Neal Cassady's Errant and Optimistic Youth.3
"The Last Time I Committed Suicide" was adapted for the screen by director Stephen Kay from a letter written by Beat icon Neal Cassady to his friend, author Jack Kerouac. In this letter, Cassady recounted his youthful adventures in Denver in 1945-1946. During this time, Cassady supported himself working the graveyard shift for a tire company and spent his days chasing women, "borrowing" cars, and hanging out at the pool hall with an older deadbeat acquaintance named Harry. The film's sights and sounds often mimic Cassady's frenetic personality. His skirt-chasing and petty mischief are set to the sounds of bebop, and the film's cinematography sometimes exhibits a hyperactive nervousness. "The Last Time I Committed Suicide" doesn't seem to have a point...or even a focus. It is simply a dramatization of the events of Neal Cassady's life when he was 18-19 years old. He was no more or less aimless than than he was to become, although he did not yet consider aimlessness to be a vocation in itself. Actor Thomas Jane does a nice job as Cassady, although he appears too old for the part. Keanu Reeves put on some weight for his role, and he is convincing as Neal's vaguely creepy and frequently drunk pool hall buddy Harry. Adrien Brody and Gretchen Mol also contribute interesting supporting performances. This is not a bad movie. But the audience's reaction to this film is going to depend entirely upon their attitude toward -and knowledge of- the real Neal Cassady. "The Last Time I Committed Suicide" is simply a slice of his life. There is no attempt to place Cassady's experiences in any larger context, concrete or abstract. So the film doesn't have general appeal. You either find Cassady interesting or you don't. So I'm recommending "The Last Time I Committed Suicide" to fans of Neal Cassady and students of Beat culture. I doubt that anyone else will have much patience for it.

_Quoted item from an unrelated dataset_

Computed values

trigonal Si2CGe (P3m1) was studied in PBEsol, where its density of states within about 0.2 eV of the Fermi level equals 0.262 states/eV per atom. tetragonal GaAlSb2 (P-4m2) was studied in LDA, where its volume equals 28 Å³ per atom. rhombohedral GaInS2 (R3m) was studied in PET-MAD-S 1.6+D3(BJ) (machine-learned potential), where its shear modulus (Hill average) equals 20.64 GPa, its Young's modulus (Hill average) equals 51.87 GPa, its elastic constant C11 equals 96.67 GPa, its elastic constant C12 equals 31.12 GPa, its elastic constant C13 equals 13.14 GPa and its elastic constant C33 equals 43.04 GPa. Within PBEsol, a neutral missing O atom (site 2 of 6) in orthorhombic Zr3HfO8 (Pmm2) (24-atom host supercell) is found to have a largest shift of a host atom of 0.095 Å. Within WC, orthorhombic Mo2W3Si10 (Fmmm) is found to have a formation energy of -0.5 eV per atom. Within revPBE, the (11-20) face of rhombohedral ZnCdSe2 (R3m) (film 8.1 angstroms in thickness) is found to have an ionization potential of 5.6 eV. A sheet of SnZrS2Se2 was studied in r2SCAN, where its ionization potential equals 6.6 eV. A film with its surfaces parallel to the (11-20) planes of Y2C (thickness ≈ 7 Å) was studied in LDA, where its density of states within about 0.2 eV of the Fermi level equals 0.930 states/eV per atom. tetragonal PbSnS2 (P4/mmm) was studied in PBE (remark: doubtful: the cell and its end members may not have kept one structure), where its energy of mixing from PbS and SnS in the Fm-3m structure equals 7.145 meV/atom. Within LDA, triclinic Al3In2 (P-1) (remark: doubtful) is found to have a density of states within about 0.4 eV of the Fermi level of 0.411 states/eV per atom. Within PET-OMat-S (machine-learned potential), a neutral missing P atom in rhombohedral Cs4PBr (R-3m) (24-atom supercell, referenced to the pure elements) is found to have a formation energy of 1.2 eV. Within PBE, a neutral missing Ge atom in trigonal GeSi3C4 (P3m1) (32-atom host supercell) is found to have a mean outward shift of the defect site's first shell of neighbours of 0.147 Å and a largest shift of a host atom of 0.150 Å. CoNi (Pmmn) was studied in PBEsol, where its density of states within about 0.2 eV of the Fermi level equals 1.044 states/eV per atom, its mean Fermi velocity equals 2.863 10⁵ m/s, its spin polarisation near the Fermi level equals -72.67 % and its largest spin moment on one atom equals 1.753 μB. Experiment gives CoNi (Fm-3m) an ordered moment of 1.8 μB (for Co, neutron diffraction). The (100) face of tetragonal SnGeO4 (I-4m2) (film 3.9 angstroms in thickness) was studied in PBEsol, where its ionization potential equals 7.7 eV. Within PW91, cubic CoVSi (F-43m) is found to have a calculated widest gap near the Fermi level of 0.553 eV and a calculated gap between filled and empty levels of 0.553 eV. Within PBE, Al on the Sn site (next to 5 S and 1 Se) in orthorhombic Sn2S3Se (Ima2) (sublattice concentration 1/8) is found to have a substitution energy of -0.5 eV. A neutral missing Ge atom in rhombohedral Li2GeTeO6 (R3) (40-atom host supercell) was studied in PBE, where its mean outward shift of the defect site's first shell of neighbours equals 0.139 Å and its largest shift of a host atom equals 0.417 Å. rhombohedral Hf8B3NO4 (R-3m) was studied in AM05, where its density of states within about 0.4 eV of the Fermi level equals 0.282 states/eV per atom. Within PBE, LiAg7 (Fm-3m) is found to have a density of states within about 0.4 eV of the Fermi level of 0.281 states/eV per atom. Within PBEsol, Sc substituting for Ta (site 2 of 2) in TiTaNbC3 (P-3m1) (16.7% Sc) is found to have a lattice constant a of 3.118 Å, a lattice constant c of 15.22 Å, a mean distance from the doped site to its 6 nearest neighbours of 2.236 Å and a change in volume per atom of 0.275 %. Within PET-OMat-S (machine-learned potential), γ-AgI is found to have a volume of 36 Å³ per atom. In experiments on it, the volume is 34.31 Å³/atom (diffraction). The (110) face of orthorhombic CuNiO4 (Imma) (film 6.0 angstroms in thickness) was studied in PBE, where its density of states within about 0.2 eV of the Fermi level equals 0.510 states/eV per atom, its spin polarisation near the Fermi level equals -70.70 % and its largest spin moment on one atom equals 0.293 μB. Within PBE, the (100) face of tetragonal NiCoFe2 (I-4m2) (film 5.3 angstroms in thickness) is found to have a mean distance to the nearest neighbour of 2.453 Å, a distance between the film's outermost nuclei of 3.620 Å and a shortest distance between two atoms of 2.425 Å. Within HSE03, monoclinic InSc5N6 (C2/m) is found to have a calculated smallest direct gap of 1.379 eV.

A Light Shone Down Upon This Movie4
They said Seinfeld was a show about nothing, and the mainstream reviewers of this movie give this movie a bum rap! Well folks this is it, loud and clear from the heart. This movie bring light to a generation exploring the few things left in this world untarnished, and the curious natural flow which resides in every human. Neal Cassady was more than an influence and a friend to Kerouac. He was an influence on the every person on that Merry Prankster bus careening down the highway to mystical destinations. He was an influence spanning generations, and will remain that in those to come. In this film, Cassady (Thomas Jane) is pouring heart and expirience out to Jack in letter flash-backs, reliving an episode to an friend while revitalising his spirit. Yes it's true that this was all written in one sitting by Cassady on Dec. 17, 1950 during a benzedrine trip. The free spirit doing what it takes to get by, and as a young heart not knowing, though thinking what is best for himself. A tradgedy of sorts, though self-inflicted through earlier decisions. This movie, as with the original letter, is constant benzedrine flash, movie as the Beats did, in a scatter of emotions and crazy sites. Nothing like something that can get a spark glowing in the restless empty soul searching for release.

I LOVE this movie!!5
I have always been a big fan of the beat generation, pretty much ever since I could read. Unfortunately, Neal Cassady never got to publish a novel. But he is famous for his long letters to Jack Kerouac. This film is based on a 30-something page letter to Jack from Neal. (A copy of the letter can be found in the "Beat Reader" edited by Ann Charters). Thomas Jane does an excellent job capturing the essence of Cassady. I consider him one of the greatest overlooked actors today. (See him also as Mickey Mantle in "61*") Claire Forlani is also excellent, also overlooked. Keanu Reeves also does well, in his post-Bill-and-Ted, pre-Matrix days. See this movie, because in the immortal words of Neal himself, "Time is now and now is all we have!"